Summary of the invention

Based on this, it is necessary to provide a solar cell and a method for manufacturing the same, as well as a photovoltaic module, which have a small number of steps, a simple process, and a low cost.

An embodiment of the present application provides a method for manufacturing a solar cell, comprising:

sequentially forming a first tunneling oxide material layer and a first crystalline silicon material layer on a first surface of the substrate;

Processing the metal contact region of the first crystalline silicon material layer by laser to form a first mask layer covering the metal contact region on the surface of the first crystalline silicon material layer facing away from the substrate;

The portions of the first tunneling oxide material layer and the first crystalline silicon material layer that are outside the coverage of the first mask layer are removed, and the portions that are between the first mask layer and the substrate are retained.

In one embodiment, the material of the first mask layer includes silicon oxide.

In one embodiment, during the laser treatment:

The power of the laser is: 30 watts-100 watts, and the laser spot size is: 20 microns-100 microns.

In one embodiment, a first oxide layer is formed on the surface of the first crystalline silicon material layer;

The step of using laser to process the metal contact region of the first crystalline silicon material layer also includes:

The first oxide layer on the surface of the first crystalline silicon material layer is removed.

In one embodiment, the step of removing the portions of the first tunneling oxide material layer and the first crystalline silicon material layer that are outside the coverage of the first mask layer and retaining the portions between the first mask layer and the substrate specifically includes:

The portions of the first tunneling oxide material layer and the first crystalline silicon material layer that are outside the coverage of the first mask layer are removed by using KOH.

In one embodiment, the first crystalline silicon material layer is made of intrinsic amorphous silicon;

After the step of removing the portions of the first tunneling oxide material layer and the first crystalline silicon material layer that are outside the coverage of the first mask layer and retaining the portions between the first mask layer and the substrate, the method further includes:

The first surface of the substrate is doped with elements and annealed to form a first doped conductive layer and a first oxide material layer in sequence on the first surface of the substrate, and the first tunneling oxide material layer and the first crystalline silicon material layer, the portion located between the first mask layer and the substrate, are formed into a first tunneling oxide layer and a first polysilicon doped conductive layer, respectively.

In one embodiment, the substrate further includes a second surface disposed opposite to the first surface and a side surface adjacent to the first surface and the second surface;

After the step of diffusing the doping element on the first surface of the substrate and annealing, the method further comprises:

removing the first oxide material layer plated around the second surface and the side surface to expose the second surface;

Forming a second tunneling oxide material layer, a second polysilicon doped material layer and a second oxide material layer in sequence on the second surface;

The second oxide material layer, the second polysilicon doped material layer and the second tunneling oxide material layer coated on one side and the side of the first surface of the substrate are removed; the first oxide material layer and the first mask layer on one side of the first surface of the substrate, and the second oxide material layer on the second side of the substrate are removed to form a second tunneling oxide layer and a second polysilicon doped conductive layer stacked in sequence on the second surface of the substrate.
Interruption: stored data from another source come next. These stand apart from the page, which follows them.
First-principles data

compound; case; theory; remark; result
a-InGaZnO4 (cooling rate 3 K/ps); "Ga atom (with a share of the trapped electrons; neighbours O at 1.88, 1.90 and 1.91 Å; nearest metal In at 2.66 Å; 3.06 Å from the defect) at interstitial H (charge -1; as a hydroxyl; nearest metals Ga at 2.4 Å, Zn at 2.5 Å, Zn at 2.9 Å, Zn at 2.9 Å and Ga at 3.1 Å)"; r²SCAN; "such values missed their lab check; a learned potential made the glass; metals trap two of the electrons, and in HSE06 such forms are almost never as stable as charge +1"; "⁷¹Ga quadrupole coupling C_Q (eQV_zz/h) 28.5 MHz; asymmetry parameter η of the electric field gradient tensor 0.07"
amorphous multicomponent oxide with In, Ga and Zn cations in a mole ratio of 3:1:1; Ga atom (bonded to 5 O at 1.86 to 2.05 Å), no defects, quench #2; HSE06 on r²SCAN geometries; "such values missed their lab check; a learned potential made the glass; the sign means little, as η is near 1"; ⁷¹Ga quadrupole coupling C_Q (eQV_zz/h) 7.8 MHz
amorphous oxide of In and Ga in the atomic ratio 1:1; "Ga atom (bonded to 4 O; 2.80 Å from the defect) at interstitial H (charge -1; as a hydroxyl; nearest metals In at 2.4 Å, In at 2.5 Å, Ga at 2.8 Å, In at 2.9 Å and In at 3.0 Å)"; HSE06 on r²SCAN geometries; "such values missed their lab check; a learned potential made the glass; it may ionize in a larger cell; metals trap two of the electrons, and in HSE06 such forms are almost never as stable as charge +1; includes a lasting rearrangement of the glass"; ⁷¹Ga quadrupole coupling C_Q (eQV_zz/h) -12.9 MHz
amorphous Ga2O3; "Ga atom (bonded to 5 O; 3.89 Å from the defect) at an O vacancy (charge 0; the missing O was bonded to 3 Ga; nearest metals Ga at 1.2 Å, Ga at 1.9 Å, Ga at 2.5 Å, Ga at 3.3 Å and Ga at 3.4 Å)"; r²SCAN; "such values missed their lab check; a learned potential made the glass; includes a lasting rearrangement of the glass"; "⁷¹Ga quadrupole coupling C_Q (eQV_zz/h) -9.2 MHz; asymmetry parameter η of the electric field gradient tensor 0.60"
amorphous multicomponent oxide with In, Ga and Zn cations in a mole ratio of 1:3:6; "Ga atom (bonded to 4 O; 2.92 Å from the defect) at an O vacancy holding one H (charge +1; as H on metal; the missing O was bonded to 1 In, 2 Ga and 1 Zn; nearest metals Ga at 1.8 Å, Zn at 1.9 Å, In at 2.6 Å, Ga at 2.9 Å and Ga at 3.3 Å)"; r²SCAN; "such values missed their lab check; a learned potential made the glass; includes a lasting rearrangement of the glass"; "⁷¹Ga quadrupole coupling C_Q (eQV_zz/h) 20.2 MHz; asymmetry parameter η of the electric field gradient tensor 0.81"
amorphous oxide of Ga and Zn in the atomic ratio 2:1; "Ga atom (neighbours O at 1.86, 1.90 and 1.99 Å; H at 1.57 Å; nearest metal Ga at 3.06 Å; 1.57 Å from the defect) at an O vacancy holding two H (charge 0; as two H on metals; the missing O was bonded to 3 Ga; nearest metals Ga at 1.6 Å, Ga at 2.2 Å, Ga at 3.1 Å, Zn at 3.2 Å and Ga at 3.3 Å)"; LAK on r²SCAN geometries; "such values missed their lab check; a learned potential made the glass"; "⁷¹Ga quadrupole coupling C_Q (eQV_zz/h) -21.6 MHz; asymmetry parameter η of the electric field gradient tensor 0.87"
amorphous oxide of In and Ga in the atomic ratio 3:1; Ga atom (bonded to 4 O at 1.84 to 1.93 Å), no defects, quench #4; HSE06 on r²SCAN geometries; "such values missed their lab check; a learned potential made the glass; the sign means little, as η is near 1"; ⁷¹Ga quadrupole coupling C_Q (eQV_zz/h) -13.8 MHz
amorphous oxide of Ga and Zn in the atomic ratio 1:2; "Ga atom (with a share of the trapped electrons; neighbours O at 1.82, 2.00 and 2.01 Å; H at 2.18 Å; nearest metal Ga at 2.46 Å; 1.61 Å from the defect) at an O vacancy holding one H (charge -1; as H on metal; the missing O was bonded to 2 Ga and 1 Zn; nearest metals Ga at 1.6 Å, Ga at 1.7 Å, Zn at 2.1 Å, Zn at 2.6 Å and Zn at 3.5 Å)"; LAK on r²SCAN geometries; "such values missed their lab check; a learned potential made the glass; metals trap two of the electrons, and in HSE06 such forms are almost never as stable as charge +1"; "⁷¹Ga quadrupole coupling C_Q (eQV_zz/h) -34.0 MHz; asymmetry parameter η of the electric field gradient tensor 0.72"
amorphous In-Ga-Zn oxide (In:Ga:Zn = 2:2:1); Ga atom (bonded to 4 O at 1.82 to 1.91 Å) (the higher in coupling of 2 such), defect-free, quenched sample 6; r²SCAN with semicore states; "such values missed their lab check; a learned potential made the glass"; ⁷¹Ga quadrupole coupling C_Q (eQV_zz/h) 27.0 MHz
amorphous In-Ga-Zn oxide (In:Ga:Zn = 2:1:2); "Ga atom (bonded to 4 O; 3.61 Å from the defect) at an O vacancy holding one H (charge +1; as H on metal; the missing O was bonded to 1 In, 1 Ga and 1 Zn; nearest metals Ga at 1.6 Å, Zn at 2.0 Å, In at 2.4 Å, Zn at 3.5 Å and Zn at 3.7 Å)"; r²SCAN; "such values missed their lab check; a learned potential made the glass"; "⁷¹Ga quadrupole coupling C_Q (eQV_zz/h) -20.4 MHz; asymmetry parameter η of the electric field gradient tensor 0.14"
amorphous Ga-Zn oxide (Ga:Zn = 1:5); "Ga atom (with a share of the trapped electrons; neighbours O at 1.81, 1.87 and 1.90 Å; nearest metal Zn at 2.40 Å; 4.15 Å from the defect) at interstitial H (charge -1; as a hydroxyl; nearest metals Zn at 2.2 Å, Ga at 2.3 Å, Zn at 2.5 Å, Zn at 2.6 Å and Zn at 2.7 Å)"; HSE06 on r²SCAN geometries; "such values missed their lab check; a learned potential made the glass; metals trap two of the electrons, and in HSE06 such forms are almost never as stable as charge +1; includes a lasting rearrangement of the glass"; "⁷¹Ga quadrupole coupling C_Q (eQV_zz/h) 22.4 MHz; asymmetry parameter η of the electric field gradient tensor 0.74"
amorphous In-Ga oxide (In:Ga = 1:5); Ga atom (bonded to 5 O at 1.87 to 2.07 Å), defect-free, quenched sample 1; r²SCAN; "such values missed their lab check; a learned potential made the glass"; "⁷¹Ga quadrupole coupling C_Q (eQV_zz/h) 12.2 MHz; asymmetry parameter η of the electric field gradient tensor 0.41"
amorphous In-Ga-Zn oxide (In:Ga:Zn = 4:2:3); "Ga atom (bonded to 5 O; 3.15 Å from the defect) at interstitial H (charge -1; as a hydroxyl; nearest metals Ga at 2.3 Å, Zn at 2.5 Å, Zn at 2.5 Å, Zn at 2.5 Å and Ga at 2.6 Å)"; HSE06 on r²SCAN geometries; "such values missed their lab check; a learned potential made the glass; it may ionize in a larger cell; metals trap two of the electrons, and in HSE06 such forms are almost never as stable as charge +1"; ⁷¹Ga quadrupole coupling C_Q (eQV_zz/h) 27.3 MHz
amorphous multicomponent oxide with In, Ga and Zn cations in a mole ratio of 1:2:1; "Ga atom (bonded to 5 O; 2.62 Å from the defect) at interstitial H (charge -1; as a hydroxyl; nearest metals Ga at 2.5 Å, Ga at 2.6 Å, Ga at 2.6 Å, Ga at 2.6 Å and In at 2.6 Å)"; r²SCAN; "such values missed their lab check; a learned potential made the glass; metals trap two of the electrons, and in HSE06 such forms are almost never as stable as charge +1"; "⁷¹Ga quadrupole coupling C_Q (eQV_zz/h) 19.3 MHz; asymmetry parameter η of the electric field gradient tensor 0.12"
amorphous Ga-Zn oxide (Ga:Zn = 5:1); Ga atom (bonded to 5 O at 1.84 to 2.02 Å), defect-free, quenched sample 1; LAK on r²SCAN geometries; "such values missed their lab check; a learned potential made the glass"; ⁷¹Ga quadrupole coupling C_Q (eQV_zz/h) -12.0 MHz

In one embodiment, after removing the first oxide material layer and the first mask layer on the first surface side of the substrate and the second oxide material layer on the second surface side of the substrate, the step further includes:

Forming a first passivation layer on one side of the first surface of the substrate, the first passivation layer covering the first doped conductive layer and the first polysilicon doped conductive layer;

forming a second passivation layer on a surface of the second polysilicon-doped conductive layer facing away from the substrate;

A first electrode is formed on the first passivation layer, and a second electrode is formed on the second passivation layer, wherein the first electrode passes through the first passivation layer and is in ohmic contact with the first polysilicon doped conductive layer, and the second electrode passes through the second passivation layer and is in ohmic contact with the second polysilicon doped conductive layer.

In one of the embodiments, the first crystalline silicon material layer is a first polycrystalline silicon doped material layer;

The step of sequentially forming a first tunneling oxide material and a first crystalline silicon material layer on the first surface of the substrate specifically includes:

sequentially forming a first tunneling oxide material layer and a first amorphous silicon doping material layer on a first surface of the substrate;

Annealing is performed to form the first amorphous silicon doping material layer into a first polycrystalline silicon doping material layer.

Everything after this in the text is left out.